BRIEF
In the thread on splitting one RDD with a single filter, what does Jeff Zhang say about multiple outputs? Please answer in one sentence.

PROVIDED PASSAGE
···

Re: Filter operation to return two RDDs at once.

2015-06-03 Thread Jeff Zhang
As far as I know, spark don't support multiple outputs

On Wed, Jun 3, 2015 at 2:15 PM, ayan guha guha.a...@gmail.com wrote:

 Why do you need to do that if filter and content of the resulting rdd are
 exactly same? You may as well declare them as 1 RDD.
 On 3 Jun 2015 15:28, ÐΞ€ρ@Ҝ (๏̯͡๏) deepuj...@gmail.com wrote:

 I want to do this

 val qtSessionsWithQt = rawQtSession.filter(_._2.qualifiedTreatmentId
 != NULL_VALUE)

 val guidUidMapSessions = rawQtSession.filter(_._2.
 qualifiedTreatmentId == NULL_VALUE)

 This will run two different stages can this be done in one stage ?

 val (qtSessionsWithQt, guidUidMapSessions) = rawQtSession.
 *magicFilter*(_._2.qualifiedTreatmentId != NULL_VALUE)




 --
 Deepak




-- 
Best Regards

Jeff Zhang


Re: Filter operation to return two RDDs at once.

···

STUDY MATERIAL

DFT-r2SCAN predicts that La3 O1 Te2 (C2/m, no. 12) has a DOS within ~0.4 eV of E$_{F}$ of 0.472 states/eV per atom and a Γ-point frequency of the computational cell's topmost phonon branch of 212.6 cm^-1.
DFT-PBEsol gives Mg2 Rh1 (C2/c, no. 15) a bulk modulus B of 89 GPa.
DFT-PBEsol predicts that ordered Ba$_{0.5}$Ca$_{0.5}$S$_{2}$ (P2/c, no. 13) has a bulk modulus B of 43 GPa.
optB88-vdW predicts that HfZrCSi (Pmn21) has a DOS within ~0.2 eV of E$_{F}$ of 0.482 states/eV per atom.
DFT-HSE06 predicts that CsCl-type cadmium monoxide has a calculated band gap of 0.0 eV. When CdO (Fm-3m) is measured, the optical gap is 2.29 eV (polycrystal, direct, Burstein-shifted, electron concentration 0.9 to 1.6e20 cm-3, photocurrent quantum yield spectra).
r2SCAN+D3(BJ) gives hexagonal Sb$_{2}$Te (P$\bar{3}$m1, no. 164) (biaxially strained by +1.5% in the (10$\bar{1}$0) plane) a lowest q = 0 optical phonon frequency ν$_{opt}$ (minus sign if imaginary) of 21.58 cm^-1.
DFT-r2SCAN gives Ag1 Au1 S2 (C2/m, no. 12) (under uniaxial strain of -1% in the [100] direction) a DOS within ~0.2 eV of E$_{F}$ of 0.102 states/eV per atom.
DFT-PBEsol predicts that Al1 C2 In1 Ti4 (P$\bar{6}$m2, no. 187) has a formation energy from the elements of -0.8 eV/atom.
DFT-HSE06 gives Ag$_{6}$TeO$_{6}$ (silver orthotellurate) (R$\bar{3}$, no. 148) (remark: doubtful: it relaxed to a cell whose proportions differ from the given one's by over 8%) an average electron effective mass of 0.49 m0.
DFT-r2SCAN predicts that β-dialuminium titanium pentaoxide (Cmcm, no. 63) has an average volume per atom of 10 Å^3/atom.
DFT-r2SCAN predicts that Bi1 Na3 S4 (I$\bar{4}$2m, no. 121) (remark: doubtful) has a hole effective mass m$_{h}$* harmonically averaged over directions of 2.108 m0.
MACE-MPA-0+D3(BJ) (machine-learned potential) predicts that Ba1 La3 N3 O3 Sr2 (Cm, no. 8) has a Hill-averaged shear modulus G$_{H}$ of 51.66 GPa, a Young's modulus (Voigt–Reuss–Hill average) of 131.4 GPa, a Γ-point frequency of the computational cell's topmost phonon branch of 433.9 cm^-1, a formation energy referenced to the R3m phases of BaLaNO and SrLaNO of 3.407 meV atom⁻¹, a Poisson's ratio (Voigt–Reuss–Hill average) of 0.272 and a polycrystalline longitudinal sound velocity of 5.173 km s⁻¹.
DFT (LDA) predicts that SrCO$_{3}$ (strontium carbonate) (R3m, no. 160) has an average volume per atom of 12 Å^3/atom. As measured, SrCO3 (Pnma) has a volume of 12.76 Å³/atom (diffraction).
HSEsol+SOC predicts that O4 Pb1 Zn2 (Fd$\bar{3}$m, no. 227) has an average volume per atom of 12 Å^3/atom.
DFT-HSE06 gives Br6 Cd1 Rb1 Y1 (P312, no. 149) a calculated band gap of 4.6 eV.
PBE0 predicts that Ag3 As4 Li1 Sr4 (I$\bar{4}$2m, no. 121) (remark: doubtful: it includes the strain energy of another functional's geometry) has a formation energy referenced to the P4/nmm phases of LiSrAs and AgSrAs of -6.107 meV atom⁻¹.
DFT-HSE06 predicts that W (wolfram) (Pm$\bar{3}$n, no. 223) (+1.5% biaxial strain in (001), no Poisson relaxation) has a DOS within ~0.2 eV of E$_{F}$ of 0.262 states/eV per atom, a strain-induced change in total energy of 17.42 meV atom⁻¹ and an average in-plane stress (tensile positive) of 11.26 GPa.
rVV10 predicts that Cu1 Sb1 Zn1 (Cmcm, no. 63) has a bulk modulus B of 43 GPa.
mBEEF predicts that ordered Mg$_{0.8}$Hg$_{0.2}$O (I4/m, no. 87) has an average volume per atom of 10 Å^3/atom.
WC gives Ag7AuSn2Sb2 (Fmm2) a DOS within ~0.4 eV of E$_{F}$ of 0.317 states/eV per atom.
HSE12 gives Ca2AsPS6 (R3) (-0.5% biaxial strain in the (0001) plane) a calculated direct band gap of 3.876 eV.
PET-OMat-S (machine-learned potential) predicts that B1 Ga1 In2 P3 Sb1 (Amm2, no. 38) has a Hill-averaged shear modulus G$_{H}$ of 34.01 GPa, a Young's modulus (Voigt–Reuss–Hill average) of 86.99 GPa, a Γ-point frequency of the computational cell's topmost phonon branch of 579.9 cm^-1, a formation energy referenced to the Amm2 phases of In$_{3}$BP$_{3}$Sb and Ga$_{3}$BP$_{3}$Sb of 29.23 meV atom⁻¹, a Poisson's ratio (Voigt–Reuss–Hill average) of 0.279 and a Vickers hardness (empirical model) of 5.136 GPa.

···

EXERCISE RESULT
As far as he knows, Spark doesn't support multiple outputs.